▸ **EXERCISE PASSAGE**

Split long string with spaces but without punctuation-CodePudding

I have a long string that i need to break by spaces so i did this in ios

let str = """
يَا أَيُّهَا الَّذِينَ آمَنُوا لَا تَقْرَبُوا الصَّلَاةَ وَأَنْتُمْ سُكَارَىٰ حَتَّىٰ تَعْلَمُوا مَا تَقُولُونَ وَلَا جُنُبًا إِلَّا عَابِرِي سَبِيلٍ حَتَّىٰ تَغْتَسِلُوا ۚ وَإِنْ كُنْتُمْ مَرْضَىٰ أَوْ عَلَىٰ سَفَرٍ أَوْ جَاءَ أَحَدٌ مِنْكُمْ مِنَ الْغَائِطِ أَوْ لَامَسْتُمُ النِّسَاءَ فَلَمْ تَجِدُوا مَاءً فَتَيَمَّمُوا صَعِيدًا طَيِّبًا فَامْسَحُوا بِوُجُوهِكُمْ وَأَيْدِيكُمْ ۗ إِنَّ اللَّهَ كَانَ عَفُوًّا غَفُورًا
"""
let count = str.components(separatedBy: " ").count
        
print(count) // 49

and it gives 49 but same thing in kotlin gives 51 here

val str = getString(R.string.valueHere)

▸ **LIST OF TASKS**
- 1) Why did the poster of the string-splitting thread write the iOS code? Answer in one sentence.
- 2) Using the string-splitting thread, give short answers to these:
(a) Which separator is passed to components(separatedBy:) in the iOS code?
(b) What counts are reported for iOS and for Kotlin?
(c) What is passed to getString in the last line?

▸ **INFORMATION GIVEN**

Computed values

When tricarbonyl(trimethylenemethane)ruthenium adsorbed on a full inhibitor layer of aniline (bound by aniline → aniline*; 1.8 per nm²) on clean Pt(111) (1.67 nm² slab cell, gas phase at 10 Pa) is calculated with transition-state theory on r²SCAN+rVV10 (remark: not checked against measurements; it binds more strongly between the inhibitors; rates may be too high at low temperature; with estimated vibrations), the log10 of the equilibrium fractional coverage by the intact molecule, ignoring reactions (250 °C) is -7.2.
When bis(cyclopentadienyl)dihydridomolybdenum adsorbed on amorphous SiO2 with a methylated surface, used as a model of SiOCH, having 2.8 Si-CH3 and 1.4 OH per square nanometer (1.45 nm² slab cell, gas phase at 10 Pa) is calculated with transition-state theory on optB88-vdW//r²SCAN+rVV10 (remark: not checked against measurements; one patch of a glass that a learned potential made; the slab may have a lower form), the log10 of the equilibrium fractional coverage by the intact molecule, ignoring reactions (250 °C) is -4.1.
We ran transition-state theory on rev-vdW-DF2//r²SCAN+rVV10 on trimethylaluminium adsorbed on a full inhibitor layer of (dimethylamino)trimethylsilane (bound by SiMe3(NMe2) + H* → SiC3H9* + C2H7N; 2.7 per nm²) on amorphous Al2O3 with 7.2 OH per nm² (1.11 nm² cell, gas at 10 Pa) (remark: not checked against measurements; one patch of a glass that a learned potential made; the slab has a lower form; with estimated vibrations) and found that its log10 of the equilibrium fractional coverage by the intact molecule, ignoring reactions (250 °C) is -9.2.
We ran transition-state theory on rev-vdW-DF2//r²SCAN+rVV10 on tricarbonyl(trimethylenemethane)ruthenium adsorbed on a full inhibitor layer of butylphosphonic acid (bound by BuPO3H2 → PC4H10O3* + ½ H2; 5.9 per nm²), less one molecule per cell, on bare Mo(110) (1.54 nm² cell, gas at 10 Pa) (remark: not checked against measurements; the reference layer relaxed to a lower form; with estimated vibrations) and found that its log10 of the equilibrium fractional coverage by the intact molecule, ignoring reactions (250 °C) is -11.2.
We ran transition-state theory on rev-vdW-DF2//r²SCAN+rVV10 on tricarbonyl(trimethylenemethane)ruthenium adsorbed on a full inhibitor layer of hexafluoroacetylacetone (enol) (bound by Hhfac → C5HO2F6* + ½ H2; 2.7 per nm²), less one molecule per cell, on bare Cu(111) (1.48 nm² cell, gas at 10 Pa) (remark: not checked against measurements; the inhibitors move aside, over an unknown barrier; with estimated vibrations) and found that its log10 of the equilibrium fractional coverage by the intact molecule, ignoring reactions (250 °C) is -7.8.
We ran transition-state theory on r²SCAN+rVV10 on trimethylaluminium adsorbed on a full inhibitor layer of butanethiol (bound by BuSH → C4H9S* + ½ H2; 5.7 per nm²) on clean Ru(0001) (1.57 nm² slab cell, gas phase at 10 Pa) (remark: not checked against measurements; with estimated vibrations) and found that its log10 of the equilibrium fractional coverage by the intact molecule, ignoring reactions (250 °C) is -8.2.
We ran transition-state theory on ωB97M-V//r²SCAN+rVV10 on H2O adsorbed on a full inhibitor layer of acetylacetone (enol) (bound by Hacac + OH* → C5H7O2* + H2O; 3.0 per nm²) on hydroxylated m-ZrO2(-111) surface (4.5 bridging OH/nm²) (1.33 nm² slab cell, gas phase at 10 Pa) (remark: r2SCAN+rVV10 missed its lab check on layers' densities and losses) and found that its log10 of the equilibrium fractional coverage by the intact molecule, ignoring reactions (250 °C) is -4.9.
When HfCl4 adsorbed on a full inhibitor layer of dichlorodimethylsilane (bound by SiMe2Cl2 + H* → SiC2H6Cl* + HCl; 2.6 per nm²) on non-crystalline Si3N4 with 4.3 surface NH2 and 4.3 surface NH per square nanometer (1.16 nm² slab cell, gas phase at 10 Pa) is calculated with transition-state theory on rev-vdW-DF2//r²SCAN+rVV10 (remark: not checked against measurements; one patch of a glass that a learned potential made; the slab has a lower form; with estimated vibrations), the log10 of the equilibrium fractional coverage by the intact molecule, ignoring reactions (250 °C) is -10.3.
We ran transition-state theory on rev-vdW-DF2//r²SCAN+rVV10 on (1-ethyl-1,4-cyclohexadiene)(ethylbenzene)ruthenium adsorbed on a full inhibitor layer of pyridine (bound by pyridine → C5H4N* + ½ H2; 4.5 per nm²), less one molecule per cell, on clean (100) surface of TiN (1.78 nm² slab cell, gas phase at 10 Pa) (remark: not checked against measurements; its electronic state is in doubt; with estimated vibrations) and found that its log10 of the equilibrium fractional coverage by the intact molecule, ignoring reactions (250 °C) is -10.8.
When H2O adsorbed on a full inhibitor layer of acetic acid (bound by AcOH → C2H3O2* + ½ H2; 7.4 per nm²) on clean W(110) (1.48 nm² slab cell, gas phase at 10 Pa) is calculated with transition-state theory on optB88-vdW//r²SCAN+rVV10 (remark: r2SCAN+rVV10 missed its lab check on layers' densities and losses), the log10 of the equilibrium fractional coverage by the intact molecule, ignoring reactions (250 °C) is -10.1.
When aniline adsorbed on Si(100)-2×1 fully covered by H–Si–Si–NH2 dimers with the same orientation along the row (1.18 nm² slab cell, gas phase at 10 Pa) is calculated with transition-state theory on HSE06-D3(BJ)//r²SCAN+rVV10 (remark: not checked against measurements), the log10 of the equilibrium fractional coverage by the intact molecule, ignoring reactions (250 °C) is -6.5.
When methoxo(methyl)bis(methylcyclopentadienyl)hafnium adsorbed on a full inhibitor layer of butanethiol (bound by BuSH + OH* → C4H9S* + H2O; 3.3 per nm²) on amorphous HfO2 with 6.7 OH per nm² (1.19 nm² cell, gas at 10 Pa) is calculated with transition-state theory on ωB97M-V//r²SCAN+rVV10 (remark: not checked against measurements; one patch of a glass that a learned potential made; with estimated vibrations), the log10 of the equilibrium fractional coverage by the intact molecule, ignoring reactions (250 °C) is -3.7.
We ran transition-state theory on r²SCAN+rVV10 on Mo(C6H6)2 adsorbed on AlN(0001) slab in which three of every four top aluminum atoms carry NH2 and the fourth carries NH3 (1.00 nm² slab cell, gas phase at 10 Pa) (remark: not checked against measurements; a structure isn't fully relaxed; the polar slab has an unscreened field) and found that its log10 of the equilibrium fractional coverage by the intact molecule, ignoring reactions (250 °C) is -7.1.
We ran transition-state theory on optB88-vdW//r²SCAN+rVV10 on HfCl4 adsorbed on a full inhibitor layer of acetylacetone (enol) (bound by Hacac + OH* → C5H7O2* + H2O; 3.1 per nm²) on a-Ta2O5 slab with 4.7 surface OH per nm² (1.27 nm² slab cell, gas phase at 10 Pa) (remark: not checked against measurements; one patch of a glass that a learned potential made; the slab has a lower form; with estimated vibrations) and found that its log10 of the equilibrium fractional coverage by the intact molecule, ignoring reactions (250 °C) is 0.0.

▸ **TASK-BY-TASK SOLUTIONS**
- 1) The poster had a long string that needed to be broken by spaces.

- 2)
(a) A single space, " "
(b) 49 for iOS and 51 for Kotlin
(c) R.string.valueHere